We lunched at the very pleasant Muza on the Water restaurant (kosher) with a wonderful view of the pools and waterfalls, which helped make it clear why TIME magazine chose Gan Hashlosha as the most beautiful site in Israel and one of the 20 most attractive sites in the world.
NEARBY ATTRACTIONS
include other national parks (Beit She'an and Beit Alfa) and the Gan Garu kangaroo park, but we were in a hurry to catch up with history at Tzipori, in the western Lower Galilee. Here, too, we only had a chance for a little taste of the pleasures available, but we were left drooling. Instead of strolling along the cardo, the Roman-period thoroughfare marked with the ruts of wagon wheels from the chariots of old, we raced, as much as a group with young kids can, and made our first stop The Nile House. Here, Koriat Aharon definitely felt at home: The charismatic archeologist had, as a student, been on the team that discovered the incredible mosaics at the site, including the spectacular depiction of the celebrations held in Egypt when the Nile overflowed, along with various hunting scenes.
Tzipori, whose origins appear to date back to the First Temple period, is probably best known as the site where Rabbi Judah Hanasi compiled the Mishna (Oral Law) and the Sanhedrin met until the second half of the third century CE.
The ancient city provided the highlight of Yossi's trip. The kids were given helmets and little pickaxes and taught how to dig for archeological finds in a special section of the park. Since the staff had buried many fragments of ceramic pots, several of the children had the thrill of coming across a "find." Yossi went one step further and uncovered a triangular fragment that looked like it could be part of a mosaic. Koriat Aharon looked at the relic with her expert eyes, ran a practiced finger around the edge and announced: "You've found the remains of Roman glass. We didn't plant this. This is genuine."
We didn't have nearly enough time to truly appreciate the wonders of Tzipori, which could easily fill a day out with the family, but we took with us an attractive book of activities for children written by Koriat Aharon (and we were allowed to keep our own Roman ruin), so we were in very high spirits as we left the site for nearby Beit She'arim.
It would be hard to beat the experience of uncovering an archeological find, but the last stop on our busy itinerary was no let-down. Beit She'arim, near Kiryat Tivon, was the site of the Sanhedrin during the first half of the third century CE, until Rabbi Judah Hanasi moved to Tzipori where the climate better suited his health. When his health finally gave out, he asked to be buried at Beit She'arim, and the town became a popular burial ground for the rich and famous of the time. Our quick trip enabled us to see some of the ornate sarcophagi in the burial caves and tunnels. Here, the children met a costumed actor who, in front of a stone coffin, revealed the secret of life.
It is said that when Judah Hanasi was buried, the sun stood still to enable those who had come from afar to return to their homes in time for Shabbat. Neither the sun nor time stood still for us ordinary mortals and our visit, like all good things, had to come to an end.

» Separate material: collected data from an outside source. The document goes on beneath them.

Within PET-MAD-S 1.6 (machine-learned potential), a (001)-oriented surface of rutile IrO2 (slab thickness = 6.3 Å) is found to have a surface energy per unit area of 2.83 J/m².
As at the S position (AsS) in BrSSb (Pnma) (sublattice concentration 1/8) was studied in PBE+D3(BJ) (remark: doubtful: the moment doesn't fit the electron count, so bands are partly filled on this k-mesh), where its total magnetic moment per cell equals 0.877 μB and its max. atomic spin moment m_s equals 0.142 μB.
A neutral As vacancy (next to 1 Al and 3 In) in In2AlPAs2 (Cm) (36-atom cell, from the pure elements) was studied in GGA-PBE, where its defect formation enthalpy ΔH_f equals 2.61 eV.
CoMnNi (P3m1) was studied in MACE-MPA-0 (machine-learned potential), where its mean atomic volume equals 10.9 Å³ per atom.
r2SCAN+rVV10 shifted to the HSE06 gap gives monoclinic C₁₃H₁₈N₂O in P2₁ a refractive index at long wavelengths of 1.67, an electronic permittivity of 2.78, a refractive index at 589 nm of 1.70, a birefringence at long wavelengths of 0.107, a birefringence at 589 nm of 0.119 and a Abbe number of 35. r2SCAN+rVV10 shifted to the HSE06 gap gives monoclinic BrF₄·2HF in Pc a refractive index at long wavelengths of 1.60, an electronic permittivity of 2.56, a refractive index at 589 nm of 1.64, a birefringence at long wavelengths of 0.189, a birefringence at 589 nm of 0.207 and an onset of direct absorption at 1 per μm of 2.68 eV. r2SCAN shifted to the HSE06 gap predicts that Li4PuO4 in C2/m has a refractive index at long wavelengths of 1.81, an electronic permittivity of 3.26, a refractive index at 589 nm of 1.84, a birefringence at long wavelengths of 0.122, a birefringence at 589 nm of 0.138 and a Abbe number of 34. r2SCAN+U shifted to the HSE06 gap gives Y3MnO7 in C2221 a refractive index at long wavelengths of 2.29, an electronic permittivity of 5.23, a refractive index at 589 nm of 2.66, a birefringence at long wavelengths of 0.235, a birefringence at 589 nm of 0.605 and an onset of direct absorption at 1 per μm of 1.78 eV. r2SCAN+rVV10 shifted to the HSE06 gap predicts that monoclinic C₇H₇NO₂ in P2₁ has a refractive index at long wavelengths of 1.76, an electronic permittivity of 3.08, a refractive index at 589 nm of 1.79, a birefringence at long wavelengths of 0.382, a birefringence at 589 nm of 0.420 and a Abbe number of 26. r2SCAN shifted to the HSE06 gap gives K2Zn3O4 in C2/c a refractive index at long wavelengths of 1.81, an electronic permittivity of 3.28, a refractive index at 589 nm of 1.86, a birefringence at long wavelengths of 0.014, a birefringence at 589 nm of 0.014 and a Abbe number of 18. r2SCAN shifted to the HSE06 gap gives rhombohedral OsLi₆RbO₆ in R3̄m a refractive index at long wavelengths of 1.92, an electronic permittivity of 3.68, a refractive index at 589 nm of 1.97, a birefringence at long wavelengths of 0.044, a birefringence at 589 nm of 0.051 and a Abbe number of 19. r2SCAN+rVV10 shifted to the HSE06 gap gives triclinic CePbLi₂Br₈ in P1̄ a refractive index at long wavelengths of 2.03, an electronic permittivity of 4.10, a refractive index at 589 nm of 2.41, a birefringence at long wavelengths of 0.127, a birefringence at 589 nm of 0.522 and an onset of direct absorption at 1 per μm of 2.06 eV. r2SCAN shifted to the HSE06 gap predicts that monoclinic Pa₂Na₃KS₆ in C2/m has a refractive index at long wavelengths of 2.13, an electronic permittivity of 4.52, a refractive index at 589 nm of 2.34, a birefringence at long wavelengths of 0.146, a birefringence at 589 nm of 0.330 and an onset of direct absorption at 1 per μm of 2.12 eV. r2SCAN+rVV10 shifted to the HSE06 gap predicts that rhombohedral TlLi₂SbCl₆ in R3̄ has a refractive index at long wavelengths of 1.94, an electronic permittivity of 3.77, a refractive index at 589 nm of 2.02, a birefringence at long wavelengths of 0.018, a birefringence at 589 nm of 0.025 and a Abbe number of 15. r2SCAN shifted to the HSE06 gap gives cubic ZrO2 in Fm-3m a refractive index at long wavelengths of 2.20, an electronic permittivity of 4.84, a refractive index at 589 nm of 2.25, a Abbe number of 38, an onset of direct absorption at 1 per μm of 5.50 eV and a computed onset above band gap of 0.52 eV. Measurements on it find a refractive index of 2.18 (cubic, single crystal, at 589 nm, synthetic gem cubic zirconia) and an electronic permittivity of 4.8 (cubic). r2SCAN shifted to the HSE06 gap+SOC gives monoclinic ScBi₂Rb₃S₆ in C2/m a refractive index at long wavelengths of 2.67, an electronic permittivity of 7.15, a refractive index at 589 nm of 3.16, a birefringence at long wavelengths of 0.332, a birefringence at 589 nm of 0.649 and an onset of direct absorption at 1 per μm of 2.31 eV.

Li2TcO3F3 (P31m, #157) by r2SCAN → magnetic moment per atom 0.00 μ_B/atom
Al4IrF15 (R-3c, #167) by HSE06 → calculated band gap Eg 4.86 eV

Simulation summary

KPS (P21/m) | DFT (LDA) | min. optical phonon freq. at Γ (imag. as negative) -170.7 1/cm
BaTiIrGa (#216) | TM | formation enthalpy 0.13 eV per atom
1T-platinum disulfide (#164), +2.25% [1-100]/[0001] shear strain | HSE06+D3 | min. optical phonon freq. at Γ (imag. as negative) 325.9 1/cm
ZrNb2Mo3 (P4/mmm), on the lattice of TiNb2Mo3 | DFT-PBEsol | DOS near EF (about ±0.2 eV) 0.874 states/eV per atom | direction-averaged Drude plasma frequency 7.971 eV | Drude plasma frequency for light polarized in the basal plane 8.191 eV | free-carrier plasma energy in the c direction 7.511 eV | mean ρ0 × λ over crystal directions 6.017 10⁻¹⁶ Ω m² | ab-plane ρ × λ 5.731 10⁻¹⁶ Ω m²
Y₂AuAg (#38) | hybrid DFT (HSE06) | formation enthalpy -0.62 eV per atom
ZrTiTa₂Mo₆ (#38), -1.5% (001) biaxial strain | EAM (force field) | volume 16.4 Å³/atom
C₅Ge₃Si₂ (#160) | hybrid DFT (HSE06) | formation enthalpy 0.58 eV per atom
ScZnAsO (P4/nmm) | DFT-PBEsol | min. optical phonon freq. at Γ (imag. as negative) 42.44 1/cm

DFT (PBEsol) run on ordered Mg0.5Hg0.5S (space group Pmc2_1), neutral S monovacancy (site 2 of 2), vs. pure elements, 32 atoms/cell finished: formation energy = 2.18 eV
DFT (PBEsol) run on WTi3O8 (space group Pmm2), neutral O vacancy (site 1 of 6), 24-atom cell, from the pure elements finished: formation energy = 3.50 eV
hybrid DFT (HSE06) run on Nb2Ru2Au (space group P4/mbm), neutral Nb-on-Au antisite, 30-atom cell, from the pure elements (remark: doubtful: it includes the strain energy of another functional's geometry) finished: formation energy = 0.65 eV
DFT (r2SCAN) run on Hg3S2F2 (space group I2_13), neutral Hg monovacancy, vs. pure elements, 28 atoms/cell (remark: doubtful: the cell, or its vacuum, may be too small for this result) finished: formation energy = 1.84 eV
DFT (LDA) run on CaSc2Zn9 (space group C2/m), neutral Zn-on-Sc antisite defect, vs. pure elements, 36 atoms/cell (remark: doubtful: it includes the strain energy of another functional's geometry) finished: formation energy = 1.53 eV
hybrid DFT (HSE06) run on Mo2CrRuN4 (space group P3m1), neutral Cr-on-Mo antisite defect (site 2 of 2), vs. pure elements, 32 atoms/cell (remark: doubtful: it includes the strain energy of another functional's geometry) finished: formation energy = 1.11 eV
hybrid DFT (HSE06) run on Zn2GeSiN4 (space group Pm), neutral Ge-on-Zn antisite defect (4-fold site), vs. pure elements, 32 atoms/cell (remark: doubtful: it includes the strain energy of another functional's geometry) finished: formation energy = 2.85 eV
DFT (LDA) run on Sn3Ge7Si2 (space group C2), neutral Ge monovacancy (site 6 of 6), vs. pure elements, 36 atoms/cell finished: formation energy = 2.31 eV
hybrid DFT (HSE06) run on Ge3Sb2Se2Te4 (space group Cm), neutral Se-on-Ge antisite defect (site 2 of 3), vs. pure elements, 33 atoms/cell (remark: doubtful: it includes the strain energy of another functional's geometry) finished: formation energy = 1.25 eV
r²SCAN+rVV10 run on Zr2TaSe5Te (space group P1), neutral Ta interstitial, vs. pure elements, 36 atoms/cell (remark: doubtful: it includes the strain energy of another functional's geometry) finished: formation energy = 0.47 eV
DFT (LDA) run on HfTiSe2Te2 (space group P-3m1), neutral Te vacancy, 54-atom cell, from the pure elements (remark: doubtful: it includes the strain energy of another functional's geometry) finished: formation energy = 2.91 eV
hybrid DFT (HSE06) run on CuZnCr4S8 (space group F222), neutral S interstitial, vs. pure elements, 28 atoms/cell (remark: doubtful: it includes the strain energy of another functional's geometry) finished: formation energy = 2.53 eV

First-principles data

Ca2Ni4InSb3 in C222 was studied in r²SCAN+SOC, where its density of states within about 0.4 eV of the Fermi level equals 0.530 states/eV per atom.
Sr2Ni2Ru2Si3Ge (C2), +0.75% biaxial strain in the (001) plane by DFT-PBEsol => lowest optical phonon at the zone centre (negative if imaginary) 109.4 cm⁻¹
D019 SnFe3 (P6_3/mmc, No. 194), +5.4% shear strain between [11-20] and [0001] by DFT-PBEsol => lowest optical phonon at the zone centre (negative if imaginary) 105.8 cm⁻¹
PdBaAs2 (Cmcm, No. 63) by DFT-r2SCAN => lowest optical phonon at the zone centre (negative if imaginary) 41.93 cm⁻¹
PdNb2 (I4/mcm, No. 140), -1.6% biaxial strain in the (001) plane by DFT-r2SCAN => lowest optical phonon at the zone centre (negative if imaginary) 78.75 cm⁻¹
GaAl2LaN4 (Pmm2, No. 25) by PET-MAD-S 1.6 (machine-learned potential) (remark: without LO-TO splitting) => top optical phonon 736 cm-1
GaAuTi (F-43m, No. 216) by DFT-PBEsol => mean electron mass 0.69 m_e
B3N2As (R32, No. 155) by TPSS => hole mass (harmonic mean over directions) 1.032 m_e
NaN3 (C2/m) by PET-OMat-S (machine-learned potential) => volume 15.1 Å³/atom
ordered K2NaAs0.5P0.5 (P-6m2, No. 187) by DFT (LDA) => hole mass (harmonic mean over directions) 0.815 m_e
Cu3Y2Si (R-3m, No. 166) by PET-OMat-S (machine-learned potential) => bulk modulus 90 GPa
V2TaN (C2/m, No. 12) by PBEsol+DMFT => largest lasting moment of a d shell in the paramagnet 0.160 μB, largest instantaneous moment of a d shell 1.804 μB, mass enhancement of the quasiparticles 1.247
In6N2P2SbAs (P1, No. 1) by PET-MAD-S 1.6 (machine-learned potential) => volume 23.4 Å³/atom
GaNaGeO4 (I-4, No. 82) by DFT-PBEsol => bulk modulus 48 GPa
V6CN2 (P-31m, No. 162) by DFT-PBEsol => bulk modulus 281 GPa
Be3Mg2STe4 (R3m, No. 160) by DFT-r2SCAN => volume 25.1 Å³/atom
Cd3SSe2 (Immm, No. 71) by DFT-r2SCAN => density 6.612 g/cm³, mean distance to the nearest neighbour 2.773 Å, lattice constant a 3.963 Å, lattice constant b 5.614 Å, lattice constant c 11.90 Å, mean distance from the Cd site to its 6 nearest neighbours 2.806 Å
Computed values

GGA-PBEsol run on Mn₂Fe₂PdNi₁₁ (Amm2), +2% biaxial strain in the (100) plane finished: net magnetic moment μ = 1.21 Bohr magnetons per atom
RPBE run on CrVO₄ (chromium vanadate) (Cmmm) finished: net magnetic moment μ = 0.50 Bohr magnetons per atom
SCAN run on Fe₂TaNbO₈ (Imm2) (remark: not the ground state) finished: net magnetic moment μ = 0.83 Bohr magnetons per atom
PBE+U run on Gd₅Ni₂Al₂ (Pbam) finished: net magnetic moment μ = 4.11 Bohr magnetons per atom
GGA-PBE run on HfV₃N₄ (Cmmm) (remark: doubtful) finished: net magnetic moment μ = 0.17 Bohr magnetons per atom
optB88-vdW run on CsCl-type MnRh finished: net magnetic moment μ = 2.03 Bohr magnetons per atom
LDA+U run on MgNiFe4O8 (R3m) (remark: not the ground state) finished: net magnetic moment μ = 1.57 Bohr magnetons per atom; vs expt.: MgNiFe4O8 (alloy, Fd-3m): saturation moment per atom = 0.2132 μB (nanostructure, 5 K, SQUID saturation magnetization)
GGA-PBEsol run on VO2 (I41/amd) finished: net magnetic moment μ = 0.33 Bohr magnetons per atom
GGA-PBEsol run on Mn5NiSnGe (Amm2), -1.5% uniaxial strain along [001] finished: net magnetic moment μ = 1.10 Bohr magnetons per atom
GGA-PBEsol run on TaVS₂Se₂, ultrathin sheet, on the lattice of TaNbS2Se2 finished: net magnetic moment μ = 0.20 Bohr magnetons per atom
AM05 run on CrCuAs (P6̄2m) (remark: not the ground state) finished: net magnetic moment μ = 1.28 Bohr magnetons per atom
GGA-PBE run on Fe7Ni (Im-3m), -1.5% uniaxial strain along [110] finished: net magnetic moment μ = 2.23 Bohr magnetons per atom
LDA+U run on MnNiF₄ (Cmmm) finished: net magnetic moment μ = 0.50 Bohr magnetons per atom
GGA-PBEsol run on Co₃Ni (P2/m), +0.5% uniaxial strain along [001] finished: net magnetic moment μ = 1.37 Bohr magnetons per atom
GGA-PBEsol run on MnZnO₂ (P3m1), spins ferromagnetic finished: net magnetic moment μ = 1.24 Bohr magnetons per atom
DFT-LDA run on D03 Mn₃Ga, on the lattice of Ru3Ga finished: net magnetic moment μ = 1.51 Bohr magnetons per atom; vs expt.: Mn3Ga (cubic D0_3, Fm-3m): saturation moment per atom = 0.133 μB (film, 300 K, on V-buffered MgO, possible atomic disorder)
GGA-PBEsol run on PdCo₂B (Pnma) (remark: doubtful) finished: net magnetic moment μ = 0.60 Bohr magnetons per atom
GGA-PBE run on Y3MnCo2 (I41/amd) finished: net magnetic moment μ = 0.00 Bohr magnetons per atom
GGA-PBE run on V₃MoO₆ (R3), +2.4% uniaxial strain along [0001] (remark: doubtful) finished: net magnetic moment μ = 0.31 Bohr magnetons per atom
r²SCAN run on FePt2Ni (P4/mmm), at 4.5 GPa finished: net magnetic moment μ = 1.28 Bohr magnetons per atom
r2SCAN+rVV10 run on CoPdCuIn (F-43m), at 4 GPa finished: net magnetic moment μ = 0.50 Bohr magnetons per atom
r²SCAN run on Cu₃Co₃WO₈ (R3̄m) finished: net magnetic moment μ = 0.53 Bohr magnetons per atom
DFT-LDA run on InVTe4 (P2/m), +0.75% biaxial strain in the (001) plane finished: net magnetic moment μ = 0.00 Bohr magnetons per atom
DFT-LDA run on Cr₂Se₃ (chromium(III) selenide) (R3̄) finished: net magnetic moment μ = 0.00 Bohr magnetons per atom
GGA-PBE run on ZrVN₂ (P3̄m1) finished: net magnetic moment μ = 0.28 Bohr magnetons per atom
r²SCAN run on K₃Ca₂VO₆ (Fddd) finished: net magnetic moment μ = 0.00 Bohr magnetons per atom
GGA-PBEsol run on VSe₂ (vanadium diselenide), ultrathin sheet (remark: doubtful) finished: net magnetic moment μ = 0.08 Bohr magnetons per atom
PBE+U run on Eu₁₂Rh₆Pb (Im3̄) finished: net magnetic moment μ = 4.54 Bohr magnetons per atom
GGA-PBEsol run on FeCo₂Ni (P6̄m2) finished: net magnetic moment μ = 1.53 Bohr magnetons per atom
GGA-PBE run on Ti₃Mn₃Sn₂ (P6̄m2), -0.5% uniaxial strain along [0001] (remark: doubtful) finished: net magnetic moment μ = 0.66 Bohr magnetons per atom
GGA-PBEsol run on FeBiBr (Pmn2₁) finished: net magnetic moment μ = 0.72 Bohr magnetons per atom
GGA-PBE run on LiCaVF6 (P-31c), on the lattice of LiCaInF6 finished: net magnetic moment μ = 0.22 Bohr magnetons per atom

Formula; Space group; System; Theory; Remark; CBM effective mass [m0]
Al3 As2 In1 P2; P3m1; -1.5% axial strain along [112̄0] at fixed cross-section; r2SCAN meta-GGA; -; 0.38
C2H6IN; Pbca; -; optB88-vdW; -; 2.42
Bi2 Ni1 Ru1 Ti2; I4̄2d; -; HSE06 hybrid DFT; -; 0.74
As1 Ga3 S2 Se1; Cm; -; r2SCAN meta-GGA; -; 0.37
Ag2 Ra1 Se4 Si1; I222; -; GGA-PBEsol; -; 0.20
Cu2 S2 Se2 Si1 Zn1; Fmm2; under 8 GPa; GGA-PBEsol; -; 0.17
orthorhombic L-cysteine (C₃H₇NO₂S); -; -; r2SCAN+D3(BJ)-ATM; -; 2.46
Cd1 Hg4 Mg1 S6; Cm; ε_[100] = +0.8%, uniaxial; GGA-PBEsol; -; 0.05
CsCl-type SrS; -; under 4.5 GPa; GGA-PBEsol; -; 0.30
H5 In1 K2; P4/mmm; -; vdW-DF-cx; -; 0.40
Cu1 S1 Te1 Y1; R3̄m; -; rev-vdW-DF2; -; 0.66
Cd1 Hg1 Mg1 Te4 Zn1; Pmm2; ε_[010] = -1%, uniaxial; GGA-PBEsol; -; 0.07
B2 Ga1 Lu1 O6; R3̄; -; HSE06 hybrid DFT; -; 0.57
PF5; P4/n; -; optB88-vdW; -; 1.12
Cd1 Ge1 O6 Te1; P312; -; GGA-PBEsol; -; 0.25
C₁₈H₈Se₄; P2₁/c; constrained to the C₁₈H₈S₄ lattice; TASK; -; 2.62
In2SnF4; I4/mmm; -; r2SCAN+rVV10; -; 0.27
Cl4 Ge1; C2/c; -; rev-vdW-DF2; -; 1.03
Ba2 H3 N3 Sr4; C2/m; (010) biaxial strain, ε = +1%; HSE06 hybrid DFT; -; 0.59
ordered In₀.₅Ga₀.₅F₃; R3̄; -; MN15-L; -; 0.45
K2NiF4-type Sr₂SnO₄; I4/mmm; under 3 GPa; vdW-DF-cx; -; 0.36
Ba2 Li2 S5 U1; C2/m; -; optB88-vdW+U+SOC; -; 0.42
Mg1 Po1; F4̄3m; -; SCAN+rVV10; -; 0.10
rhombohedral Lu₆MoO₁₂; -; -; r2SCAN meta-GGA; doubtful; 2.99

[r2SCAN meta-GGA] CuGaO2 (Pna21), (100) surface, 5.3 Å film: surface formation energy = 0.66 J m⁻²
[GGA-PBEsol] O3-NaCoO2 (R-3m) (remark: doubtful): static dielectric constant κ = 11.0
[PBE+D3(BJ)] MoVS4 (P-6m2): cell parameter a = 3.144 Å, unit cell dimension c = 11.82 Å
[r2SCAN+D4] thorium silicate (I4_1/amd), neutral interstitial O, 36-atom supercell, referenced to the pure elements: ΔEf = 1.56 eV
[GGA-PBE] Ga3AlP4 (Amm2): ΔHf = -0.48 eV atom⁻¹
[PET-MAD-S 1.6 (machine-learned potential)] Zr8SiCN6 (C2/m): incompressibility = 202 GPa
[r2SCAN meta-GGA] Ti2Mo2C3Si (P6_3/mmc), Hf replacing Mo, 25% Hf doping: density of states within about 0.4 eV of the Fermi energy = 0.367 states/eV per atom
[PBE+D3] Mg3Cd, (111) film, about 8 Å thick: work function = 3.88 eV
[GGA-PBEsol] GdYN2 (P4/mmm): density of states within about 0.2 eV of the Fermi energy = 0.039 states/eV per atom, spin polarization near EF = 62.19 %, maximum atom-resolved spin moment = 6.786 μ_B
[GGA-PBE] CaF2 (Fm-3m), O substituting for F, 1 in 16: substitutional energy = 4.55 eV
[PET-OMat-S (machine-learned potential)] (110)-oriented TiRhCoAl surface (P4mm), 8.5 Å slab: surface formation energy = 1.71 J m⁻²
[GGA-PBEsol] ZrTiN2 (P4/mmm): density of states within about 0.2 eV of the Fermi energy = 0.408 states/eV per atom
[GGA-PBEsol] (010)-oriented orthorhombic barium fluoride surface, 6.2 Å slab: valence band maximum below the vacuum level = 6.30 eV
[GGA-PBEsol] BaAl4 (I4/mmm), K replacing Ba, substituted fraction x = 1/5: substitutional energy = 1.57 eV
[Stillinger-Weber (force field)] Zn6TeS2Se3 (C2): speed of sound (shear waves, polycrystal) = 2.583 km/s, ΘD (elastic) = 303.2 K
[DFT-LDA] RuIr (R-3m), (11-20) surface, 5.4 Å film: work function = 4.91 eV
[GGA-PBEsol] nonacobalt octasulfide (I4/mmm), P replacing S (5-fold site), substituted fraction x = 1/16: cell parameter a = 6.808 Å, unit cell dimension c = 9.666 Å, mean distance between the dopant and its 5 nearest neighbours = 2.212 Å, relative variation of the volume per atom = -0.107 %
[DFT-LDA] ScZnAlO4 (R3m), Mg replacing Sc, substituted fraction x = 1/4: cell parameter a = 3.167 Å, unit cell dimension c = 25.15 Å, mean distance between the dopant and its 6 nearest neighbours = 2.101 Å, relative variation of the volume per atom = -0.890 %
[non-SCC DFTB+LJ (tight binding)] BN (P-6m2), sheet, 2 layers: calculated direct band gap = 3.935 eV [experimental value: BN (hexagonal (layered), P63/mmc): smallest direct gap 6.42 eV (film, 300 K, photocurrent excitation spectroscopy)]
[GGA-PBEsol] (001)-oriented FeCo2 surface (Cmcm), 4.1 Å slab: surface formation energy = 2.45 J m⁻²
[r2SCAN meta-GGA] libethenite HCu2PO5 (remark: doubtful: it includes the strain energy of another functional's geometry): ΔHf = -1.49 eV atom⁻¹ [experimental value: formation enthalpy -1384 kJ/mol (powder, 298.15 K, acid-solution calorimetry in 5 N HCl)]
[MACE-MPA-0 (machine-learned potential)] ZrWN2 (P3), neutral Zr vacancy (6-fold site), 36-atom cell, from the pure elements: ΔEf = 2.79 eV
[GGA-PBEsol] Hf2Zr2CN3 (R-3m), W replacing Zr, substituted fraction x = 1/8: substitutional energy = 3.69 eV
[GGA-PBE] V2HfMoO8 (Cmmm), Nb replacing vanadium, substituted fraction x = 1/4: density of states within about 0.4 eV of the Fermi energy = 0.376 states/eV per atom, spin polarization near EF = 82.23 %, net μ_spin per cell = 8.002 μ_B, maximum atom-resolved spin moment = 1.589 μ_B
* BiFeO3 (R3m): DFT-r2SCAN magnetic moment 0.00 μ_B/atom; vs experiment: BiFeO3 (perovskite): saturation moment per atom = 0.01 μB (in a saturating field, 5 K, weak ferromagnetism of canted antiferromagnet, epitaxial film, SQUID magnetometry)
* NiAs-type MnSb (P63/mmc): DFT-PBE (remark: not the ground state) magnetic moment 0.00 μ_B/atom; vs experiment: saturation moment per atom = 1.75 μB (0 K)
* Gd2Mn3Sb4S12 (Cm): PBE+U magnetic moment 0.43 μ_B/atom
* Fe4Pd (I4/mmm), lattice fixed to that of Fe4Ni: revPBE magnetic moment 2.07 μ_B/atom
* CoRhAs (P-62m), at p = 6 GPa: DFT-r2SCAN magnetic moment 0.43 μ_B/atom
* awaruite (Ni3Fe), (110) in-plane biaxial strain of +0.8%: DFT-PBEsol magnetic moment 1.17 μ_B/atom; vs experiment: unstrained Ni3Fe (Cu3Au type, Pm-3m): saturation moment per atom = 1.2 μB (0 K, ordered state)
* MnFeO3 (R3c), at p = 3 GPa: PBE+U magnetic moment 1.75 μ_B/atom
* Mn3SnC (Pm-3m): DFT-r2SCAN magnetic moment 2.14 μ_B/atom; vs experiment: saturation moment per atom = 0.234 μB (cubic antiperovskite, powder, 5 K, SQUID magnetization)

When CsCNS in Pbcm is calculated with DFT (r2SCAN) (remark: doubtful), the hole effective mass (harmonic mean over directions) is 2.043 m₀.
Calculated properties

| Crystal | Space group | Case | Functional | Remark | Result |
|---|---|---|---|---|---|
| Ga2AlAs3 (gallium aluminum arsenide) | P3m1 | iron replacing gallium (site 3 of 4), 1 out of 12 | PW91 | doubtful: the moment doesn't fit the electron count, so bands are partly filled on this k-mesh | net spin moment of the cell 4.228 μB; largest spin moment on one atom 3.411 μB |
| Cu3In2AlO6 | P-3m1 | neutral Al vacancy, 48-atom cell | GGA-PBEsol | doubtful | net spin moment of the cell 2.999 μB |
| 3C-GeC | - | neutral carbon interstitial, cell size N_atoms = 54 | GGA-PBE | doubtful | net spin moment of the cell 2 μB |
| Cs2LiInCl6 (cesium lithium indium chloride) | Fm-3m | oxygen replacing chlorine, 8.33% O doping | GGA-PBEsol | - | net spin moment of the cell 1 μB; largest spin moment on one atom 0.729 μB |
| ordered MgSe0.25Te0.75 | P-4m2 | chlorine replacing selenium, 1 out of 4 | PBEsol+D3(BJ) | doubtful | net spin moment of the cell 0.095 μB; largest spin moment on one atom 0.012 μB |
| Ta2O5 (tantalum oxide) | Cmmm | phosphorus replacing oxygen (site 1 of 3), 10% P doping | GGA-PBE | doubtful | net spin moment of the cell 0.150 μB; largest spin moment on one atom 0.017 μB |
| Cs2CuF6 | Fm-3m | neutral Cs vacancy, 36-atom cell | GGA-PBEsol | - | net spin moment of the cell 2.999 μB; largest spin moment on one atom 0.335 μB |
| CuCrS2 | R3m | neutral Cr-on-Cu antisite, 28-atom cell | GGA-PBEsol | - | net spin moment of the cell 23.99 μB; largest spin moment on one atom 3.042 μB |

Before we left, Beit She'arim Park Director Revital Weiss taught us the trick to a good day out: Suit the activities to the needs of the children and the time of day. Certainly dipping in the Sakhne in the midday heat, digging for Roman remains in the late afternoon and visiting the lit burial caves at night provided an idea of the diversity readily available at national parks in just one part of the country. Most of the sites offer special activities for children and special prices for families.
As we left the cave believed to hold the remains of Rabbi Judah Hanasi, Yossi looked back and declared: "I'll never forget this day, Mum."
When I suggested that I use that as the concluding sentence to this feature, my son - now wavering between becoming a journalist or an archeologist when he grows up - had the last word himself: "No, write that nobody could forget a day like this."